JACKSONVILLE, Fla. -- Much of the media's attention has been on the Occupy Movement of late, and the perception of some is the Tea Party movement is waning, but First Coast Tea Party officials say that is far from the truth.

The Jacksonville group hosted 60 Tea Party leaders from 26 states this week to strategize on how to get out the vote and get out their message. Newt Gingrich happened to accept their invitation this week to come to Jacksonville well after the meeting was planned.  Tea Party members from as far away as California, Texas and Pennsylvania were in Jacksonville.

"We want to make sure President Obama does not get back to the White House," said Billie Tucker, co-founder of the First Coast Tea Party. "We want to take the Senate. That is our goal. We are about limited government. The government is now big and bloated, and we want to remove those who have bloated it and send them back to the private sector, and put somebody in their seats."

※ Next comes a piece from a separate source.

GGA-PBE predicts that TiTaV2O8 (P2/m) (remark: doubtful: it includes the strain energy of another functional's geometry) has an enthalpy of mixing ΔH_mix from the P2/m end members TiV3O8 and TiTa3O8 of -49.33 meV atom⁻¹.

Crystal; Symmetry; System; expt.; Theory; Remark; Result
NbW3S7Se; P3m1; P = 1 GPa; -; rev-vdW-DF2; -; "lattice parameter a 3.210 Å; c lattice constant 24.47 Å; ρ_calc 7.209 g cm⁻³; mean nearest-neighbour (NN) spacing 2.438 Å; d_min(Nb–first shell) 2.436 Å; largest Nb–ligand distance in the first coordination shell 2.576 Å"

Tucker says the First Coast Tea Party is one of the largest  in the country and is growing. "They keep saying the Tea Party is dying, but our membership keeps growing. We have had people signing up on our website every day for the last month."

David Snow of Pennsylvania attended the meeting in Jacksonville and said the gathering gives Tea Party members a boost. "It helps, sure it helps. I don't think we need much firing up -- we understand what our civic responsibilities are -- but it helps to know that are a lot more of us out there."

Tucker said she expects the Tea Party's grassroots movement to have a huge say in the 2012 elections. " We had a big influence in 2010, we are going to have a big influence in 2012. We are not going away. We are getting bigger. We just had a strategy meeting of Tea Party leaders and their tea parties are growing just like ours. We are not going away. The grassroots movement is still here and we are green and growing."

Tucker said the First Coast Tea Party has commitments from Republican candidates Rick Perry and Herman Cain to visit Jacksonville in the next 30 days and hold a town hall meeting just at Gingrich did Thursday. They have reached out to Mitt Romney's campaign and hope he visits Jacksonville before the January 31st presidential primary in Florida.